Optimization of Layer Skipping and Frequency Scaling for Convolutional Neural Networks under Latency Constraint
Minh David Thao Chan, Ruoyu Zhao, Yukuan Jia, Ruiqing Mao, Sheng Zhou
TL;DR
This work tackles the energy and latency challenges of deploying CNNs on resource-limited devices by jointly applying Proportional Layer Skipping (PLS) and Frequency Scaling (FS). PLS partitions a network into groups and skips a proportion r of layers via a gating mechanism, while FS tunes processor frequency to balance energy and latency, aiming to minimize the Energy-Delay Product (EDP). Experiments on ResNet-152 with CIFAR-10 show substantial energy savings and latency reductions with modest accuracy loss, validated on both GPU and CPU hardware and analyzed through ablation and hardware-specific studies.

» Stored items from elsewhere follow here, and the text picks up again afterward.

DFT results

Task: estimate the PBE0-D3(BJ)//ωB97X-D3(BJ) result for gaseous RuO3F2 (name: difluorotrioxoruthenium) (remark: not checked against measurements).
Answer: vertical IP 12.86 eV, adiabatic ionization energy (AIE) including structural rearrangement of the cation 10.23 eV, electron affinity at the fixed neutral geometry 4.67 eV, adiabatic electron affinity 4.93 eV and anion VDE 5.14 eV

Task: estimate the PBE0-D3(BJ)//ωB97X-D3(BJ) result for gaseous Pd(allyl) (name: (allyl)palladium) (remark: not checked against measurements).
Answer: vertical IP 6.51 eV, AIE 6.36 eV, electron affinity (adiabatic, anion rearranged) 0.91 eV and vertical electron detachment energy of the rearranged anion 1.14 eV

Q: What does PBE0-D3(BJ)//ωB97X-D3(BJ) give for gaseous W(SiMe3)F5 (name: pentafluoro(trimethylsilyl)tungsten) (remark: not checked against measurements)?
A: The vertical IP is 9.58 eV, the adiabatic ionization energy (AIE) including structural rearrangement of the cation is 6.83 eV, the electron affinity at the fixed neutral geometry is 1.93 eV, the adiabatic electron affinity is 2.58 eV and the anion VDE is 3.31 eV.

Q: What does r²SCAN-D4//ωB97X-D3(BJ) give for gaseous SiClI2 (name: chlorodiiodosilyl radical) (remark: not checked against measurements)?
A: The vertical IP is 8.31 eV, the electron affinity at the fixed neutral geometry is 2.03 eV, the adiabatic electron affinity is 2.96 eV and the anion VDE is 3.47 eV.

Task: estimate the B2GP-PLYP-D3(BJ)//ωB97X-D3(BJ) result for gaseous AuMe(PMe3) (name: methyl(trimethylphosphine)gold) (remark: not checked against measurements).
Answer: vertical IP 8.21 eV and AIE 7.73 eV

Q: What does r²SCAN-D4//ωB97X-D3(BJ) give for gaseous Pt(CO)3 (name: tricarbonylplatinum) (remark: not checked against measurements)?
A: The vertical IP is 9.47 eV, the electron affinity at the fixed neutral geometry is 1.34 eV, the adiabatic electron affinity is 1.62 eV and the anion VDE is 1.61 eV.

Task: estimate the ωB97M-V//ωB97X-D3(BJ) result for gaseous HfF(NMe2) (name: (dimethylamido)fluorohafnium) (remark: not checked against measurements).
Answer: vertical IP 6.82 eV, AIE 6.59 eV, electron affinity at the fixed neutral geometry 0.16 eV, adiabatic electron affinity 0.31 eV and anion VDE 0.42 eV

Q: What does CCSD(T)//ωB97X-D3(BJ) give for gaseous IrF3Cl (name: chlorotrifluoroiridium) (remark: not checked against measurements)?
A: The vertical IP is 11.91 eV, the electron affinity at the fixed neutral geometry is 4.20 eV, the adiabatic electron affinity is 4.45 eV and the anion VDE is 4.68 eV.

Q: What does CCSD(T)//ωB97X-D3(BJ) give for gaseous InI2 (name: indium diiodide) (remark: not checked against measurements)?
A: The vertical IP is 7.98 eV, the AIE is 7.37 eV and the adiabatic electron affinity is 3.32 eV.

Q: What does B2GP-PLYP-D3(BJ)//ωB97X-D3(BJ) give for gaseous SrCp (name: (cyclopentadienyl)strontium) (remark: not checked against measurements)?
A: The vertical IP is 4.94 eV, the AIE is 4.89 eV, the electron affinity at the fixed neutral geometry is 0.66 eV, the adiabatic electron affinity is 0.75 eV and the anion VDE is 0.76 eV.

Task: estimate the ωB97M-V//ωB97X-D3(BJ) result for gaseous Rh(Me-amd)(CO) (name: carbonyl(N,N'-dimethylacetamidinato)rhodium) (remark: not checked against measurements).
Answer: vertical IP 7.17 eV, AIE 6.83 eV, electron affinity at the fixed neutral geometry 0.49 eV and adiabatic electron affinity 1.04 eV

Task: estimate the ωB97M-V//ωB97X-D3(BJ) result for gaseous Al(NH3) (name: amminealuminium) (remark: not checked against measurements; a structure keeps a stray imaginary mode).
Answer: vertical IP 4.67 eV, AIE 4.71 eV and adiabatic electron affinity (AEA) with the anion as a loose complex of fragments 0.04 eV

Q: What does B2GP-PLYP-D3(BJ)//ωB97X-D3(BJ) give for gaseous Mg(OEt) (name: ethoxomagnesium) (remark: not checked against measurements)?
A: The vertical IP is 7.43 eV, the AIE is 7.31 eV, the electron affinity at the fixed neutral geometry is 1.01 eV, the adiabatic electron affinity is 1.12 eV and the anion VDE is 1.16 eV.

Task: estimate the r²SCAN-D4//ωB97X-D3(BJ) result for gaseous Ni(dmap)2 (name: bis(1-dimethylamino-2-propoxo)nickel) (remark: not checked against measurements).
Answer: vertical IP 5.86 eV, AIE 5.67 eV, adiabatic electron affinity 0.04 eV and anion VDE 0.56 eV

Task: estimate the ωB97M-V//ωB97X-D3(BJ) result for gaseous Ti(OMe)4 (name: tetramethoxotitanium) (remark: not checked against measurements).
Answer: vertical IP 9.78 eV, AIE 8.85 eV, adiabatic electron affinity 0.50 eV and anion VDE 1.36 eV

Q: What does B2GP-PLYP-D3(BJ)//ωB97X-D3(BJ) give for gaseous Rh(dmae)2 (name: bis(2-dimethylaminoethoxo)rhodium) (remark: not checked against measurements)?
A: The vertical IP is 6.51 eV, the AIE is 6.16 eV, the adiabatic electron affinity is 0.41 eV and the anion VDE is 0.73 eV.

Q: What does PBE0-D3(BJ)//ωB97X-D3(BJ) give for gaseous GeH2(NMe2)2 (name: bis(dimethylamino)germane) (remark: not checked against measurements)?
A: The vertical IP is 7.70 eV and the AIE is 7.28 eV.

Task: estimate the PBE0-D3(BJ)//ωB97X-D3(BJ) result for gaseous Fe(CO)(NO)2 (name: carbonyldinitrosyliron) (remark: not checked against measurements).
Answer: vertical IP 8.17 eV, AIE 7.77 eV, electron affinity at the fixed neutral geometry 1.23 eV, adiabatic electron affinity 1.50 eV and anion VDE 1.61 eV

Q: What does B2GP-PLYP-D3(BJ)//ωB97X-D3(BJ) give for gaseous NiCp(allyl) (name: (allyl)(cyclopentadienyl)nickel) (remark: not checked against measurements; the double hybrid and the other functionals disagree; spin-contaminated)?
A: The vertical IP is 7.87 eV and the anion VDE is 1.73 eV.

Task: estimate the CCSD(T)//ωB97X-D3(BJ) result for gaseous WO2Br (name: bromodioxotungsten) (remark: not checked against measurements).
Answer: vertical IP 9.75 eV, AIE 9.28 eV, electron affinity at the fixed neutral geometry 2.40 eV, adiabatic electron affinity 2.62 eV and anion VDE 2.66 eV

Task: estimate the r²SCAN-D4//ωB97X-D3(BJ) result for gaseous BH3(SMe2) (name: (dimethyl sulfide)trihydridoboron) (remark: not checked against measurements).
Answer: vertical IP 9.78 eV and AIE 8.88 eV

Task: estimate the ωB97M-V//ωB97X-D3(BJ) result for gaseous Me2S (name: dimethyl sulfide).
Answer: vertical IP 8.67 eV and AIE 8.57 eV

Q: What does ωB97M-V//ωB97X-D3(BJ) give for gaseous SiF2Cl (name: chlorodifluorosilyl radical) (remark: not checked against measurements)?
A: The vertical IP is 9.87 eV, the electron affinity at the fixed neutral geometry is 1.82 eV and the anion VDE is 3.55 eV.

Q: What does PBE0-D3(BJ)//ωB97X-D3(BJ) give for gaseous P(OEt) (name: ethoxophosphorus) (remark: not checked against measurements)?
A: The vertical IP is 8.20 eV, the AIE is 7.81 eV, the electron affinity at the fixed neutral geometry is 0.47 eV, the adiabatic electron affinity is 0.62 eV and the anion VDE is 0.73 eV.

The findings demonstrate practical pathways for energy-efficient real-time CNN inference across heterogeneous platforms, with clear guidance on the trade-offs between skipping, frequency scaling, accuracy, and latency.
Abstract
The energy consumption of Convolutional Neural Networks (CNNs) is a critical factor in deploying deep learning models on resource-limited equipment such as mobile devices and autonomous vehicles. We propose an approach involving Proportional Layer Skipping (PLS) and Frequency Scaling (FS). Layer skipping reduces computational complexity by selectively bypassing network layers, whereas frequency scaling adjusts the frequency of the processor to optimize energy use under latency constraints. Experiments of PLS and FS on ResNet-152 with the CIFAR-10 dataset demonstrated significant reductions in computational demands and energy consumption with minimal accuracy loss. This study offers practical solutions for improving real-time processing in resource-limited settings and provides insights into balancing computational efficiency and model performance.